Despite only 18% of those surveyed having heard of the term ‘filter bubble’, its effects are undoubtedly experienced by consumers. 68% of those surveyed said they get frustrated by ads that follow them around online and 57% were scared to click on an ad link in case the ad does follow them.

The dissatisfaction with the ‘filter bubble effect’, Helen and Rupert explained, is because relevance needs to be redefined – our interest is peaked by what we are interested in/our hobbies and not necessarily just the last thing we click on. Online ad planners need to be more consumer focused and…

  • Show a little respect
  • Re-define the role for online advertising
  • Re-evaluate relevance
  • Keep the consumer curious


Andrew Tenzer of Trinity Mirror Group was up next to reprimand brands once again, as the recent research he had commissioned showed that brands are often regarded as part of the ‘establishment’ and not to be trusted by consumers.

In a post-Brexit, Trump presidency world, where Jeremy Corbyn gets the largest crowd at Glastonbury, perhaps we should be getting used to the unexpected by now?! Anti-establishment feelings are running high Andrew told us, as 42% of those surveyed by the Trinity Mirror stated they do not trust brands and 61% are more loyal to brands they do trust.

As ad agencies appear to support big businesses to make vast profits, consumers are turning inwards to things they feel they can trust. What’s more, the picture gets worse when you leave the M25, as according to Andrew’s research, 46 out of 56 brands tested received a negative relevance score outside of London.

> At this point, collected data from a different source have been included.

Within ML-r2SCAN with hybrid band edges, Al0.9Sc0.1O1.5 deposited on Ge (remark: a learned potential made the glass; this method failed a lab check) is found to have a conduction-edge offset (Al0.9Sc0.1O1.5 minus Ge) of 2.88 eV.

a (111)-oriented CuIr8Pb10O32 surface (P2/m) was studied in ML-r²SCAN, where its vacuum work function equals 5.53 eV.

Within ML-RPBE, a (331)-oriented PtGaSi surface (F-43m) is found to have a vacuum work function of 4.56 eV.

Within ML-r2SCAN+rVV10 with HSE06 band edges, S on Zn's site in Zn2TeS (P3m1) (remark: further charges may be stable) is found to have an E(+/0) - E_VBM of 0.04 eV.

MnAu7 (I4/mmm) was studied in ML-r²SCAN, where its G equals 24.0 GPa.

Within ML-GW (G0W0 from HSE06), ordered Sc7Al3.5In0.5GaP12 (P-1) is found to have a predicted band gap of 1.23 eV.

CoHgCaAlTe4 (Pc) was studied in ML-r²SCAN, where its incompressibility equals 32.3 GPa.

Within ML-r²SCAN, NbAu3Zn2 (P4/mmm) is found to have an E_form of -0.22 eV atom⁻¹.

Within ML-r2SCAN+rVV10 with HSE06 band edges, Os(0001) bonded to β-YF3-structured YF3(001) is found to have a φBn of 4.53 eV.

Al0.875Ga0.125As0.25P0.6875Sb0.0625/ZnxMg1−xS (x = 0.625), coherently strained to (110)-oriented CdS0.4375Se0.5625 was studied in ML-HSE06 with spin–orbit coupling (remark: this method failed a lab check), where its VBO (Al0.875Ga0.125As0.25P0.6875Sb0.0625 − Zn0.625Mg0.375S) equals 1.23 eV.

Within ML-r2SCAN with HSE06 band edges, a silicon-site vacancy in CuInSiS4 (I-4) (growth conditions giving the lowest defect formation energy) (remark: further charges may be stable) is found to have a formation energy for EF in the middle of the band gap of 2.07 eV.

Hf4GaAuC2 (P-6m2) was studied in ML-GGA-PBEsol, where its E_form equals -0.78 eV atom⁻¹.

Within ML-r2SCAN+rVV10 with HSE06 band edges, cubic HfO2(111)/monoclinic HfO2(10-1) is found to have a VBO (film − the substrate) of 0.01 eV.

Within ML-HSE06 with spin–orbit coupling, Ge/Al0.5Ga0.5As0.75Sb0.25, coherently strained to (110)-oriented Al0.625Ga0.375P (remark: this method failed a lab check) is found to have a CBO (Al0.5Ga0.5As0.75Sb0.25 − Ge) of -0.11 eV.

Within ML-r2SCAN+rVV10, amorphous indium-arsenic-tellurium-selenium (31 at.% In, 21 at.% As, 13 at.% Te and 35 at.% Se) (remark: a learned potential made the glass) is found to have a gravimetric density of 5.48 g/cc.

a (001)-oriented BaGe2Sb2 surface (I4/mmm) was studied in ML-RPBE, where its N adsorption energy (RPBE) equals 0.91 eV.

MRS Customer Summit 2017: A great day out, even better than being in an audience for ITV's Loose Women

Ian Ping from the Transport for London (TfL) then talked about how customers use their travel time and how they felt about these journeys.

Surprisingly out of those that travel for 7-10 minutes, 74% said their travelling was worthwhile, 69% thought the time was productive, and a further 70% said it was even enjoyable! Admittedly Ian acknowledged this probably didn't apply if those 7-10 minutes were spent rammed like sardines on the tube with some rather fragrant commuters!


The final afternoon slots saw: Peter Evans from Deloitte UK discussing the growing desire for robo-advice for financial products; Sonia Whitehead from BBC Media Action who spoke about the work they are doing within developing markets to support communities (where technology expansion has grown rapidly in the last few years); and finally, Kathy Ellis from Clarion Housing Group sharing how their low-income families are budgeting differently, but often more effectively than those on higher incomes.


A common thread running through the day was how customers are getting savvier and are increasingly becoming less tolerant of brands who (at least appear to) take advantage.There does seem to be some contradiction in the consumer mind set though. On one hand, they want brands to use their customer data to target marcomms more effectively, so they are less ‘bothered’ by volumes of irrelevant communications, but at the same time they don’t like it when personalisation feels intrusive and ads follow them around online. It’s certainly an interesting time to be in the business of unpicking consumer insight!